## Work request
Because the lines must stay identical, write out the data without changing anything.

★ ★ ★ ★ ★ ★ ★

rhombohedral Bi$_{2}$Se$_{3}$ (R$\bar{3}$m, no. 166) / HSE06 / calculated E$_{g}$ (direct) 0.88 eV; vs measured: band gap 0.35 eV (rhombohedral alpha)
half-Heusler LiAlGe / r²SCAN / V/N 17.7 Å³/atom; vs measured: volume 17.81 Å³/atom (293 K, diffraction)
tetragonal CsNbN$_{2}$ (I$\bar{4}$2d, no. 122) / the Bethe-Salpeter equation (on r2SCAN's bands) / E$_{b}$^BSE (lowest singlet exciton) 0.150 eV / energy of the first bright exciton relative to the lowest singlet exciton 0.000 meV / E(first non-dark singlet) − E(S$_{1}$) 0.000 meV / total oscillator strength per unit volume of the lowest-energy bright exciton 1.37 per nm³ / first bright exciton's oscillator strength in its most strongly absorbed polarisation 2.1 per nm³ / singlet–triplet exchange splitting of the lowest exciton 17.6 meV
WMo2Te2O15 (R3c) / r2SCAN, of the electrons alone, at long wavelengths / optical refractive index 2.550 / birefringence magnitude 0.023
orthorhombic SrThO$_{2}$Te (Cmcm, no. 63) / HSE06 / ΔE$_{f}$ -3.05 eV/atom
tetragonal TaNb$_{2}$Ge (P4$_{2}$/mmc, no. 131) / isotropic Eliashberg theory in r2SCAN / superconducting T$_{c}$ within the isotropic approximation to Eliashberg theory 17.7 K
orthorhombic LaAcO$_{2}$Te (Cmcm, no. 63), start: r²SCAN / GW (G0W0 from r2SCAN) / calculated band gap 3.62 eV
orthorhombic Li$_{2}$Bi (Cmcm, no. 63) / r2SCAN+rVV10 / calculated band gap 0.00 eV
orthorhombic HgICl (I2$_{1}$2$_{1}$2$_{1}$, no. 24) / r2SCAN+rVV10 / ΔE$_{f}$ -0.55 eV/atom
CaRh2 (Fd-3m) / r²SCAN / ρ$_{ph}$(300 K) along the best-conducting direction (r2SCAN) 74.87 micro-ohm cm / resistivity ratio of the least conductive to the most conductive direction at the r2SCAN level 1 / electrical resistivity due to phonon scattering at 77 K, calculated with Ziman's formula and the r2SCAN functional 14.96 micro-ohm cm / temperature coefficient of resistivity (TCR) due to electron-phonon scattering at 300 K, calculated with r2SCAN 0.346 % per K / r2SCAN Drude scattering time τ at 300 K 2.8 fs / plasma energy ħω_p (r2SCAN) 4.79 eV
rhombohedral Zr$_{2}$PPo (R$\bar{3}$m, no. 166) / GGA-PBEsol / V/N 22.1 Å³/atom
rhombohedral Ni$_{4}$H$_{5}$ (R$\bar{3}$m, no. 166) / PBEsol, quasi-harmonic to first order / mean linear thermal expansivity at 300 K calculated with the PBEsol functional 18.5 ppm/°C / mode-averaged Grüneisen parameter at 300 K calculated with the PBEsol functional 2.42 / thermal pressure coefficient αK_T at 300 K (PBEsol) 10.24 MPa/K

★ ★ ★ ★ ★ ★ ★

## Response
rhombohedral Bi$_{2}$Se$_{3}$ (R$\bar{3}$m, no. 166) / HSE06 / calculated E$_{g}$ (direct) 0.88 eV; vs measured: band gap 0.35 eV (rhombohedral alpha)
half-Heusler LiAlGe / r²SCAN / V/N 17.7 Å³/atom; vs measured: volume 17.81 Å³/atom (293 K, diffraction)
tetragonal CsNbN$_{2}$ (I$\bar{4}$2d, no. 122) / the Bethe-Salpeter equation (on r2SCAN's bands) / E$_{b}$^BSE (lowest singlet exciton) 0.150 eV / energy of the first bright exciton relative to the lowest singlet exciton 0.000 meV / E(first non-dark singlet) − E(S$_{1}$) 0.000 meV / total oscillator strength per unit volume of the lowest-energy bright exciton 1.37 per nm³ / first bright exciton's oscillator strength in its most strongly absorbed polarisation 2.1 per nm³ / singlet–triplet exchange splitting of the lowest exciton 17.6 meV
WMo2Te2O15 (R3c) / r2SCAN, of the electrons alone, at long wavelengths / optical refractive index 2.550 / birefringence magnitude 0.023
orthorhombic SrThO$_{2}$Te (Cmcm, no. 63) / HSE06 / ΔE$_{f}$ -3.05 eV/atom
tetragonal TaNb$_{2}$Ge (P4$_{2}$/mmc, no. 131) / isotropic Eliashberg theory in r2SCAN / superconducting T$_{c}$ within the isotropic approximation to Eliashberg theory 17.7 K
orthorhombic LaAcO$_{2}$Te (Cmcm, no. 63), start: r²SCAN / GW (G0W0 from r2SCAN) / calculated band gap 3.62 eV
orthorhombic Li$_{2}$Bi (Cmcm, no. 63) / r2SCAN+rVV10 / calculated band gap 0.00 eV
orthorhombic HgICl (I2$_{1}$2$_{1}$2$_{1}$, no. 24) / r2SCAN+rVV10 / ΔE$_{f}$ -0.55 eV/atom
CaRh2 (Fd-3m) / r²SCAN / ρ$_{ph}$(300 K) along the best-conducting direction (r2SCAN) 74.87 micro-ohm cm / resistivity ratio of the least conductive to the most conductive direction at the r2SCAN level 1 / electrical resistivity due to phonon scattering at 77 K, calculated with Ziman's formula and the r2SCAN functional 14.96 micro-ohm cm / temperature coefficient of resistivity (TCR) due to electron-phonon scattering at 300 K, calculated with r2SCAN 0.346 % per K / r2SCAN Drude scattering time τ at 300 K 2.8 fs / plasma energy ħω_p (r2SCAN) 4.79 eV
rhombohedral Zr$_{2}$PPo (R$\bar{3}$m, no. 166) / GGA-PBEsol / V/N 22.1 Å³/atom
rhombohedral Ni$_{4}$H$_{5}$ (R$\bar{3}$m, no. 166) / PBEsol, quasi-harmonic to first order / mean linear thermal expansivity at 300 K calculated with the PBEsol functional 18.5 ppm/°C / mode-averaged Grüneisen parameter at 300 K calculated with the PBEsol functional 2.42 / thermal pressure coefficient αK_T at 300 K (PBEsol) 10.24 MPa/K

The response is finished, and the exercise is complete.